[Esip-preserve] [ESIP-all] Please review Draft ESIP Data Citation Guidelines

Fri Aug 19 13:07:45 EDT 2011

On 18 Aug 2011, at 9:54 AM, Russ Rew wrote:

> I have a (perhaps) minor contribution I'd like to work on, one of these
> days when I get time.  It's about the need for having canonical versions
> of cited datasets, so that an SHA1 digest (for example) of the canonical
> version of a dataset identifies it uniquely, globally, and for all time.
> 
> If such dataset signatures were practical, it would be relatively easy
> to determine whether two copies of a dataset represented the same data,
> even if there were gratuitous differences that were unimportant in terms
> of use of the data in analysis, visualization, or scientific papers.
> 
> Some obvious obstacles to the practicality of this idea are:
> 
>  - tool support to read a dataset in a particular format and output a
>    canonical copy, usable for creating digest signatures
> 
>  - dealing with small differences in the last few bits of
>    floating-point representations in a way that has scientific
>    integrity
> 
>  - clarifying exactly what is meant by "gratuitous" differences in
>    derived data products that should theoretically be the same but
>    differ due to order of processing steps or non-deterministic parallel
>    computations
> 
> I've written an nccopy tool that makes it possible to experiment with an
> option to canonicalize data that would specify canonical orders for
> objects in the dataset, canonical chunking and compression options, and
> canonical ways to handle other differences that are transparent to
> readers of the data.  I hope to finish this in the next year and see if
> the idea is really of any practical use.  You may have already
> considered this and decided it's not feasible, and I may end up
> concluding the same thing, but it's on my ToDo list ...
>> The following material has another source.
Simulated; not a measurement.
{"formula": "RaEu2F8", "space_group": "C2/m", "property": "electric field gradients and quadrupole couplings", "method": {"name": "r²SCAN", "program": "dft", "known_error": "In our tests on 74 crystals, none a known magnet or with a U, 83 quadrupole couplings lay typically 10% from the measured ones, but small ones can be far off, and in four salts with nearly degenerate d orbitals Fe's Mössbauer splittings were mostly 1.6 to 3 times too large."}, "notes": ["The gradients are for atoms at rest. Vzz is the tensor's principal value of largest size. A site's number counts its element's sites in the structure's order.", "Spin–orbit coupling is left out, which can move the gradients at and beside Eu. In our tests it moved some heavy elements' by next to nothing, and Bi's in Bi₂Se₃ by over half.", "We haven't compared a gradient at Ra with measurement, so the known error doesn't cover it.", "The gradients are those of the magnetic state, whose order, uneven filling of the orbitals or slight distortion can give a site a gradient or an asymmetry that the structure's symmetry forbids. Where it makes a site's atoms differ, the largest is given.", "The remaining notes are on the crystal's structure and ground state.", "Nearly all the compounds of Ra from which the hull is built are copies of like elements' compounds, so a missing competing phase is likelier than usual.", "r²SCAN puts Eu's filled 4f levels too high, which narrows the gap of a compound of divalent Eu or closes it, and its volume can be 5% too small. It also binds trivalent Eu too weakly, by about 0.6 eV for each Eu atom beyond its usual error, in our test against measurement.", "Beside the open 4f shell of trivalent Ce, Eu or Yb, the gap in r²SCAN usually opens at the 4f levels, and was 4 to 8 times too narrow in our tests on five oxides.", "r²SCAN can choose the wrong magnetic order, or give one to a crystal that really has none."], "caution": "Some of these results are doubtful; see the notes after them.", "structure": {"cell": {"a": 7.136, "b": 10.8, "c": 4.38, "beta": 99.27}, "sites": [["Ra", "2a", 0, 0, 0], ["Eu", "4h", 0, 0.3247, 0.5], ["F", "4g", 0, 0.261, 0], ["F", "4i", 0.3901, 0, 0.2265], ["F", "8j", 0.1864, 0.141, 0.5636]], "relaxed_in": "r²SCAN", "starting_structure": "a guess, made by putting other elements into another crystal's structure, with its cell estimated from like compounds, by learned potentials and a fit to DFT's volumes"}, "values": {"sites": {"Ra": {"Vzz_1e21_V_per_m2": 7.3, "asymmetry": 0.03}, "Eu": {"Vzz_1e21_V_per_m2": null}, "F1": {"Vzz_1e21_V_per_m2": 3.23, "asymmetry": 0.48, "Vzz_axis": "along c"}, "F2": {"Vzz_1e21_V_per_m2": -3.8, "asymmetry": 0.54, "Vzz_axis": "at 81° to its shortest bond (to Eu)"}, "F3": {"Vzz_1e21_V_per_m2": -1.7, "asymmetry": 1.0}}}, "ground_state": {"method": "r²SCAN", "program": "dft", "energy_above_hull_meV_per_atom": 0, "magnetic_order": "antiferromagnetic", "kind_of_order_is_decided_in_this_method": false}, "notes_on_the_results": {"notes": ["In 10²¹ V/m², Vzz comes out as +7.81 (asymmetry 0.02) at Eu. That isn't given as a value, since the f shell isn't half full, and this calculation can't be relied on for which of its orbitals are filled.", "By Löwdin's projections, F1's p orbital along the axis of Vzz holds 1.83 electrons, and the two across it 1.88 each on average; F2's p orbital along the axis of Vzz holds 1.89 electrons, and the two across it 1.85 each on average; F3's p orbital along the axis of Vzz holds 1.88 electrons, and the two across it 1.86 each on average. These counts move charge from anions to cations, so they compare only between sites with like neighbours, and to about 0.03 electron. In our tests an imbalance of under 0.2 electron followed the gradient poorly.", "Where the asymmetry is near 1, Vzz's sign and axis say little.", "The remaining notes are on the crystal's structure and ground state.", "Its Eu has a moment of about 6 μB, which marks it as trivalent, or nearly so. The real trivalent ion has no moment in its ground state, since its orbital moment, which is left out here, cancels its spin. r²SCAN also puts its one empty majority-spin 4f level at or just above the Fermi level, which closes any real gap or makes it far too narrow.", "The magnetic order is undecided, since the lowest states are too close to rank with confidence.", "The gap depends on the order: in r²SCAN and on the same k-points, another state, with a net moment of 12.0 μB per formula unit, has a gap that is 0.07 eV narrower."]}, "run_times": {"this_property": ["r²SCAN single point with electric field gradients (11 atoms, 288 k-points, spin-polarised): 1.8 min on 16 vCPUs (Intel Xeon).", "r²SCAN single point (11 atoms, 288 k-points, spin-polarised): 71 s on 16 vCPUs (AMD EPYC).", "Together these used 48 vCPU-minutes."]}}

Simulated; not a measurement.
{"formula": "Tl2Y2PaSe6", "space_group": "C2/m", "property": "electric field gradients and quadrupole couplings", "method": {"name": "r²SCAN+rVV10", "program": "dft", "known_error": "In our tests on 74 crystals, none a known magnet or with a U, 83 quadrupole couplings lay typically 10% from the measured ones, but small ones can be far off, and in four salts with nearly degenerate d orbitals Fe's Mössbauer splittings were mostly 1.6 to 3 times too large."}, "notes": ["The gradients are for atoms at rest. Vzz is the tensor's principal value of largest size. A site's number counts its element's sites in the structure's order.", "Spin–orbit coupling is left out, which can move the gradients at and beside Tl and Pa. In our tests it moved some heavy elements' by next to nothing, and Bi's in Bi₂Se₃ by over half.", "We haven't compared a gradient at Tl with measurement, so the known error doesn't cover it.", "The gradients are those of the magnetic state, whose order, uneven filling of the orbitals or slight distortion can give a site a gradient or an asymmetry that the structure's symmetry forbids. Where it makes a site's atoms differ, the largest is given.", "The remaining notes are on the crystal's structure and ground state.", "Few compounds of Pa have been made, so a missing competing phase is likelier than usual.", "A partly filled 5f shell has several states in r²SCAN, and a calculation can end in one that is up to 0.1 eV per atom above the lowest, with another gap and another ranking of the magnetic orders.", "r²SCAN puts the filled 5f levels of protactinium too high and the empty ones too low, so the real gap may be much wider than r²SCAN's.", "With spin–orbit coupling a gap in r²SCAN+rVV10 is usually too narrow, so it needn't be nearer the real one than the gap without.", "r²SCAN+rVV10 can choose the wrong magnetic order, or give one to a crystal that really has none."], "caution": "The crystal's structure or ground state is in some doubt; see the notes after the results.", "structure": {"cell": {"a": 7.17, "b": 12.44, "c": 8.064, "beta": 107.38}, "sites": [["Tl", "4g", 0, 0.167, 0], ["Y", "4h", 0, 0.3331, 0.5], ["Pa", "2c", 0, 0, 0.5], ["Se", "4i", 0.2635, 0, 0.2939], ["Se", "8j", 0.2347, 0.1662, 0.7055]], "relaxed_in": "r²SCAN+rVV10", "starting_structure": "a calculated one from the Alexandria database"}, "values": {"sites": {"Tl": {"Vzz_1e21_V_per_m2": -6.03, "asymmetry": 0.08}, "Y": {"Vzz_1e21_V_per_m2": 1.33, "asymmetry": 0.3}, "Pa": {"Vzz_1e21_V_per_m2": null}, "Se1": {"Vzz_1e21_V_per_m2": -6.05, "asymmetry": 0.34, "Vzz_axis": "towards a neighbouring Pa"}, "Se2": {"Vzz_1e21_V_per_m2": 3.59, "asymmetry": 0.48, "Vzz_axis": "at 69° to its shortest bond (to Pa)"}}}, "ground_state": {"method": "r²SCAN+rVV10", "program": "dft", "energy_above_hull_meV_per_atom": 24, "magnetic_order": "ferromagnetic", "kind_of_order_is_decided_in_this_method": false}, "notes_on_the_results": {"notes": ["In 10²¹ V/m², Vzz comes out as +7.74 (asymmetry 0.47) at Pa. That isn't given as a value, since the f shell may be partly filled, and this calculation can't be relied on for which of its orbitals are filled.", "By Löwdin's projections, Se1's p orbital along the axis of Vzz holds 1.57 electrons, and the two across it 1.53 each on average; Se2's p orbital along the axis of Vzz holds 1.52 electrons, and the two across it 1.55 each on average. These counts move charge from anions to cations, so they compare only between sites with like neighbours, and to about 0.03 electron. In our tests an imbalance of under 0.2 electron followed the gradient poorly.", "The remaining notes are on the crystal's structure and ground state.", "The ground state's moments on protactinium are the spins alone, without the orbital moments that spin–orbit coupling brings. The real moments on protactinium, and their order, may be quite different, or they may vanish.", "The magnetic order is undecided, since the lowest states are too close to rank with confidence."]}, "run_times": {"this_property": ["r²SCAN+rVV10 single point with electric field gradients (11 atoms, 108 k-points, spin-polarised): 59 s on 16 vCPUs (Intel Xeon).", "r²SCAN+rVV10 single point (11 atoms, 108 k-points, spin-polarised): 30 s on 16 vCPUs (AMD EPYC).", "Together these used 24 vCPU-minutes."]}}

Ah, Russ, you hit on an issue the cluster went round and round on--the idea of canonical versions and determining scientifically equivalent data sets proves to be quite challenging. Our guidelines do not really address this area and it does indeed demand further research  The Duerr et al. paper referenced in the Guidelines discusses it a bit, and Bruce Barkstrom and Curt Tilmes have some ideas on the topic as well.

Cheers,

-m.